Interesting.  I definitely see the list reversed correctly, even
in this very recent build:

In GNU Emacs 25.0.50.1 (i686-pc-mingw32)
 of 2015-05-29 on LEG570
Windowing system distributor `Microsoft Corp.', version 6.1.7601
Configured using:
 `configure --prefix=/mingw32 --host=i686-pc-mingw32
 --enable-checking=yes,glyphs'

> > > Yes, and those are all the switches that control the order of
> > > presenting the files in the listing.
> >
> > I don't agree.  Unless you are interpreting "switches that control
> > the order" as including any switch that affects the display.
> 
> I do.

An odd interpretation of sort order.  If the doc relies on users
understanding things that way then I'd suggest that it won't
work as intended. ;-)

> > You say that -C, for instance, "controls the order".  At least
> > here (I'm using Cygwin), -C lists the entries by columns.  It
> > does not change/control the order.
> 
> It shows them in column-wise order.

What does that even mean?  The order of the files listed is
unchanged from the input order in DIRNAME.  What is changed
(removed) is the display of fields besides the file/dir name.

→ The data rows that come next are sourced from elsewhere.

Within ωB97M-V//ωB97X-D3(BJ), gaseous SiMe2(CF3) (name: dimethyl(trifluoromethyl)silicon) is found to have a ΔE_relax (cation, neutral geometry → cation geometry) of -1.06 eV and a ΔE for anion relaxation from the neutral equilibrium structure of -0.69 eV.

an isolated pair of neutral Mo and Au atoms (lowest electronic state found, spin-unrestricted) was studied in scalar-relativistic LDA (remark: unlike r2SCAN's), where its Nα − Nβ at R = 0.7 Å equals 3 and its Nα − Nβ at R = 1.5 Å equals 3.

gaseous Sn(SH) (name: (sulfanyl)tin) was studied in ωB97X-D3(BJ), where its ZPVE equals 0.230 eV.

Interstitial As diffusion in c-Si (path: the lowest for long-range travel, charge -1) was studied in r²SCAN, where its activation barrier for hopping equals 0.59 eV.

KS2Zr (R-3m, rhombohedral) (at the r2SCAN equilibrium geometry) was studied in r2SCAN + spin-orbit coupling + Boltzmann transport with a constant mean free path (remark: not checked against measurements; the lattice has imaginary phonons at 295 K in one or more functionals), where its Δρ⊥/ρ0 (orbital, averaged over three axes, Bλ = 100 T·nm) equals 0.28 %, its Δρ⊥/ρ0 (orbital, averaged over three axes, Bλ = 1000 T·nm) equals 19 %, its three-axis-averaged longitudinal orbital magnetoresistance at Bλ = 100 T·nm equals 0.087 % and its three-axis-averaged longitudinal orbital magnetoresistance at Bλ = 1000 T·nm equals 6.4 %.

a 5-atom Co cluster on bare NiAl(110) (lowest heaped or upright form) was studied in r2SCAN+rVV10, where its shortest Co-Co distance in the cluster equals 2.25 Å, its distance to the nearest surface Al atom equals 2.37 Å, its net Bader charge of the cluster equals -1.04 e, its Σm_Hirshfeld over the cluster atoms (spin only) equals 9.8 Bohr magnetons and its adhesion energy relative to the free cluster frozen in its supported geometry (positive = bound) equals 8.87 eV.

Within LC-ωPBE-D3(BJ)/SMD//B3LYP-D4, aqueous Ti–N bond cleavage by HF and H3O⁺ in the Ti(OH)3-NHTi(OH)3 cluster model of an oxidized titanium nitride surface (route starting with metal binding of the new group, in 1 M pre-associated etchant with 3 extra explicit solvent waters) (remark: this method missed its lab check; includes the metal's uptake of water; the metal may hold too few waters; forms with a further bridge, which can be much lower, were left out) is found to have a Gibbs free energy of association of the separated reactants into the reactant complex at 25 °C of -50.6 kJ mol⁻¹, a ΔG of TS1 for Ti-F bond formation at 25 °C with respect to the separate reactants of -33.2 kJ mol⁻¹, a Gibbs free energy of the intermediate (bond intact, new non-water ligand on the metal) relative to the separated reactants at 25 °C of -85.9 kJ mol⁻¹, a free energy of the second transition state (Ti–N bond breaking) relative to the isolated reactants at 25 °C of -58.5 kJ mol⁻¹ and a Gibbs free energy of the product complex relative to the separated reactants at 25 °C of -143.1 kJ mol⁻¹.

Ge-H scission by HF (aq., GeH(SiH3)(OH)-H cluster for SiGe) (3 additional explicit water molecules, 1 M etchant, associative mechanism) was studied in r2SCAN-D4/SMD//B3LYP-D4 (remark: this method missed its lab check; the change with temperature is unreliable; ωB97M-V's barriers for Ge and SiGe are far above those from measured etch rates), where its log₁₀(k_TST/s⁻¹) per bond (80 °C, [etchant] = 1 M) equals -4.2.

Within rev-vdW-DF2, splitting of CHOH* into co-products CH* and OH* on the (110) face of tungsten is found to have a breaking C-O bond distance at the TS of 1.75 Å, an imaginary frequency of the transition state (magnitude, rigid slab) of 337 cm-1, a transition-state net Bader charge of the adsorbate of -0.99 e and a zero-point energy correction to the forward activation energy of -0.03 eV.

a substrate-free Hf0.5Zr0.5O2 film with a thickness of 6 cation layers, cut parallel to the (010) plane of the polar Pca21 crystal (polar axis along c, alternating Hf and Zr planes, 2 HF adsorbed per 27 Å² surface cell on each side) was studied in one-shot HSE06 on r2SCAN+rVV10 orbitals and geometries (remark: not checked against measurements; sensitive to the arrangement of H; the k-mesh can miss a band edge), where its EA (bulk band edge, mean of both faces) equals 2.89 eV.

gaseous WH2Cl3⁺ (cation of: trichlorodihydridotungsten) was studied in ωB97M-V//ωB97X-D3(BJ), where its multiplicity of the most stable spin state equals 1.

Within ωB97M-V/SMD//B3LYP-D4, the intermediate in the aqueous cleavage of the Zr-N bond of ZrF3-NHZr(OH)3 (a cluster model of the oxidised surface of a nitride of Zr) by F⁻ (3 further explicit waters, etchant at 1 mol/L, a path on which the metal first binds the new group; at this point: with the bond whole and a new group other than water on the metal) is found to have a WBI of the Zr–N bond to the leaving group of 0.44, an IAO partial charge of the central Zr of 1.84 e, a charge of the departing N atom in the intrinsic atomic orbital basis of -1.01 e and a Wiberg bond order of the new Zr–O bond of 0.62.

gaseous MoCp(CO)2 (name: dicarbonyl(cyclopentadienyl)molybdenum) was studied in PBE0-D3(BJ)//ωB97X-D3(BJ), where its vertical IP equals 7.16 eV.

gaseous CH2FI (name: fluoroiodomethane) was studied in B2GP-PLYP-D3(BJ)//ωB97X-D3(BJ) (remark: not checked against measurements; not a one-electron transition, so may not be a spectrum's first strong band), where its vertical detachment energy of the anion (weakly bound fragments) equals 3.16 eV.

Within TASK, a regular near-interface C-C bond in SiO2/polar-face 4H-SiC (model 4) (1.1 Å into the 4H-SiC from interface 1, the Si face, (0001), of 4H-SiC against SiO2, at a site bonded to 1 C + 3 Si) (remark: one site in one model; one charge is only metastable; the defect moves or rebonds away from this site; the same calculation in HSE06 missed its lab check) is found to have an Et − Ev (+2/0), 4H-SiC of -0.44 eV and an Et − Ev (+1/0), 4H-SiC of -1.63 eV.

Within LAK ΔSCF on r2SCAN geometries, the nearest metal to an H on metal at an O vacancy holding one H (charge -1; with two electrons trapped on metals) in amorphous InGaZnO4 quenched at 3 K/ps (remark: not checked against measurements; a learned potential made the glass; without the cell's charged background, about 0.2 eV higher per unit of positive charge; most sites may ionize in a larger cell; some sites include a lasting rearrangement of the glass; most sites are probably less stable than at charge +1) is found to have a mean Ga 2p core-level binding-energy shift over 6 Ga sites (relative to the Ga mean in the defect-free film) of -0.17 eV, a lowest Ga 2p chemical shift from the mean gallium binding energy in the defect-free film (6 sites where the atom is gallium) of -0.64 eV and a Ga 2p core-level binding energy shift relative to the Ga average in the defect-free film (maximum over 6 sites where the atom is Ga) of 0.14 eV.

> > > the others are meaningless when you specify the files explicitly.
> >
> > Whether -A, -a, and -B are meaningless is in the eye of the user.
> > The point is that if you specify an explicit . or .., switch -A
> > still lists those directories.
> 
> They are also shown without -A or -a.  Specifying any files lists
> them regardless.

Which is just another way of saying that -A and -a do not remove
those dot names.  We are agreeing about the effect, but not about
what it means.  IMO, it means that these switches do not do what
they say.  In your opinion (I guess) they do what they say, because
a user must understand what they say to mean that they do not
do what they explicitly in this case, i.e., they do not remove .
and ...

> > Why do you think that what is controlled by the ls-lisp.el code
> > has nothing to do with this bug report?
> 
> Because 'dired' the function is not defined in ls-lisp.el, and it
> works even without ls-lisp.

On MS Windows (my report is from a Windows build) it uses ls-lisp
by default, no?  The manual says this:

 Dired normally uses the external program `ls' to produce the directory
 listing displayed in Dired buffers (*note Dired::).  However,
 MS-Windows and MS-DOS systems don't come with such a program, although
 several ports of GNU `ls' are available.  Therefore, Emacs on those
 systems _emulates_ `ls' in Lisp, by using the `ls-lisp.el' package.
 While `ls-lisp.el' provides a reasonably full emulation of `ls', there
 are some options and features peculiar to that emulation; they are
 described in this section.

And even if it does work in some cases without ls-lisp, my bug
report is about fixing Dired generally, including (explicitly)
when ls-lisp is used.  Why look for some cases where it might
work as a way to claim that there is thus no bug if it does
not work in other cases?  Especially cases that I specifically
reported on from the beginning in the bug report?

> > The bug is about certain Dired switches having no effect when
> > DIRNAME is a cons, even though they could work (have the usual
> > effect).
> 
> Exactly.  And they have or don't have effect regardless of ls-lisp.

OK, as long as fixing them includes fixing them for ls-lisp.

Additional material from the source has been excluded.